Fearless leader of the Economic Freedom Fighters, Julius Malema has finally revealed that his party will support the Democratic Alliance (DA) during the anticipated 2019 general election which would see the end of Jacob Zuma’s tenure in office as SA president.
The defiant leader who charged South African youths not to attend the ruling African National Congress’s 105 anniversary, said his party, the EFF, will throw their weight behind the country’s second largest political party, the DA in 2019 like it did during the 2016 local government election which saw the DA taking over metros formally controlled by the ANC.
Malema, who described the ANC birthday celebration as a “festival of the rich” said on Thursday via the party’s twitter handle, that the only way to keep the ANC “selfish members” out of power is to “remove anything that smells @MYANC in Joburg and Tshwane”.
Then the EFF leader received a response that apparently did not sit well with him. He was told by one Twitter user that “a traitor is a party that claims to be representing Africans yet making deals with DA (white imperialists)”.
“You can go to hell,” was Malema’s response, adding that: “We will do it again if given an opportunity, actually will do it again in 2019”.
Malema’s comment brings to mind his response to allegations that his party would likely merge with either the DA or the ANC. He said although there’s little difference in policy between the ANC and the DA, the EFF had to “choose a better devil”.

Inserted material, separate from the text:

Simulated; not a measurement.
{"formula": "MgO", "crystal": "MgO", "space_group": "Fm-3m", "property": "how much a point defect lowers the lattice thermal conductivity", "of": {"defect": "Al on Mg's site", "site": "4a (0, 0, 0)", "charge": 1, "unpaired_electrons": 0, "guest's_distance_from_that_site_in_r²SCAN_Å": 0.0, "masses_amu": {"Al": 27.0, "Mg": 24.3}, "1e20_per_cm3_as_percent_of_the_atoms": 0.092}, "series": ["Defects on Mg's site in MgO, at a charge of +1, as scatterers of heat", "Al on Mg's site in MgO, at each charge, as a scatterer of heat", "Al on Mg's site in different crystals, at a charge of +1, as a scatterer of heat"], "method": {"programs": "VASP 6.6.1 for the forces, phono3py 4.13 for three-phonon scattering and the Boltzmann equation, FourPhonon 1.3 for four-phonon scattering, and our own scripts for isotope scattering (by Tamura's formula), relaxations, force constants and T-matrix", "steps": ["The defect's spin and starting structure were taken from a separate search of ours in VASP, among several structures. By that search's energies in r²SCAN, set against HSE06's band edges, this is its stable charge for Fermi levels from 0 to 6.49 eV above the valence-band top, in a gap of 6.54 eV.", "It was relaxed in r²SCAN in supercells of 64 and 216 sites, and from r²SCAN's structure in HSE06 and in PBEsol in 64, each at that method's own lattice constants, in a uniform background charge. Since one k-point can distort a defect in the small supercell, r²SCAN relaxed it there with 4 symmetric ones, and the force that one alone then leaves was taken out of the other two methods' relaxations. Its distances and stretching constants are given for the large supercell in r²SCAN, and for the small one in the other two.", "In each of those, force constants were calculated for the guest and its first neighbours, and for any far-moved or spin-bearing atoms and their neighbours, by moves of ±0.02 Å, with symmetry used for equivalent atoms. In r²SCAN's small supercell that was done for the nearest 19 atoms, out to about the second neighbours, and every method takes the outer ones' part from there. HSE06 and PBEsol take the change from the small supercell to the large one from r²SCAN. Further out, to about 8 Å, the change in the force constants comes from the defect's strain and the pure crystal's third-order constants.", "Each phonon's rate of scattering is the T-matrix's, which holds to all orders for one defect in an endless crystal (after Mingo and others, 2010). It's averaged over the defect's orientations, multiplied by the concentration, and added to the phonon's other rates. Mass and bonds interfere, so their separate parts don't add up to the whole. For long waves the rate goes as the square of the frequency times the density of states. A resonance here is a peak at which the rate is at least five times that law's, and at least twice what the first Born approximation's trend would give. Only the highest peak is tested, and one whose rate is far below the most that a resonant mode can scatter isn't counted. That rule is rough. In a test on about 400 of the weaker peaks that pass it, nine in ten had a channel whose phase shift passes π/2, as a resonant mode's does. But so did most of those that fall just short, so where no clear resonance is found there may still be a resonant mode. A verdict at a band's edge can also depend on our grid of frequencies.", "The pure crystal was relaxed in each method, at 0 K and with no thermal expansion. HSE06's was relaxed in r²SCAN with the hybrid's change in the forces and stress added, as found in a supercell of 64 atoms.", "Its harmonic force constants come from moving each atom by ±0.02 Å, in r²SCAN in a supercell of 216 atoms. HSE06's and PBEsol's are those, plus the method's own difference from r²SCAN in 64 atoms. Each supercell has one k-point, away from Γ, and a cutoff of 420 eV. The dipoles' long-range part has VASP's Born charges in PBEsol, and the electronic permittivity in r²SCAN from our DFT code. It's multiplied by 1.01 in HSE06 and 0.92 in PBEsol, as fitted to their distant force constants.", "Its third- and fourth-order constants were fitted to the forces in small, randomly shaken supercells, in r²SCAN and in PBEsol. HSE06 has no fit of its own. It takes r²SCAN's, with the third order multiplied by 0.98, the ratio of the two methods' cubic forces in one shaken supercell.", "The conductivity is the lattice's alone, with three-phonon, four-phonon and natural isotope scattering, and is a mean over directions unless one is named. Relaxation times were summed over 29,791 wavevectors, with a correction of ours for the longer waves that this mesh misses. That takes the crystal's own rates to fall as the square of the frequency. Against a mesh four times as fine near Γ, in r²SCAN, it put pure Si's conductivity 3% too high, and a strong scatterer's there 8% too high at 1e20 per cm³ and 15 to 19% at 1e21. What the full solution of the Boltzmann equation adds to them was taken as a ratio from 9,261 wavevectors, and the tunnelling between branches was added."], "known_error": "This method missed our pass mark against measurements at 300 K. For 11 impurities that give few free carriers, r²SCAN's added thermal resistivity is typically off by a factor of 1.6, either way, where the mark was 1.5. The worst is off by 2.8, and the conductivity itself typically by 16%. Of 21 pairs of their samples that differ clearly, 16 are in the right order. A twelfth impurity gave no result. No oxide is in that check. It's much worse for dopants that give free carriers. For five in Si, 3C-SiC and GaN, the measured added resistivity is typically four times r²SCAN's, and can be far more, probably because the carriers' own scattering is left out. So these values aren't those of a crystal with that many free carriers. The change in the force constants is cut off beyond the nearest atoms, in every method alike. Against r²SCAN's own forces for a frozen sound wave, on ten dopants, that put the bonds' part of the scattering off by about 10% in the middle of the acoustic band, and by a typical factor of 1.5 (2.7 at worst) at the lowest frequencies tested, either way. Against published calculations of 12 defects, r²SCAN's added resistivity is within 35% for nine. For three shallow dopants it's about two to five times smaller than theirs, which we haven't explained."}, "results": {"r²SCAN": {"mean_conductivity_at_300_K_without_free_carriers_W_per_m_K": {"pure": 53.8, "1e17 per cm³": 53.8, "1e18 per cm³": 53.7, "1e19 per cm³": 53.3, "1e20 per cm³": 49.9, "1e21 per cm³": 36.1}, "defects_per_cm3_that_lower_it_by": {"a tenth": 1.5e+20, "half": "over 1e21"},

“The DA is the better devil,” he told reporters during a press conference in Alexandra last year, adding that the EFF couldn’t be neutral, “we had to take sides. This is history. We were caught between two devils.”
When the ANC lost three of its metros to the Democratic Alliance, the EFF leader told the ANC to “jump into the nearest hell” as he blames the ANC top members for causing the fall of the party.
Meanwhile, as SA draws closer to its controversial general election, a poll conducted by South African research group, FutureFact shows that deputy president Cyril Ramaphosa, and former African Union chair, Nkosazana Dlamini-Zuma stand the chance of being the country’s future president.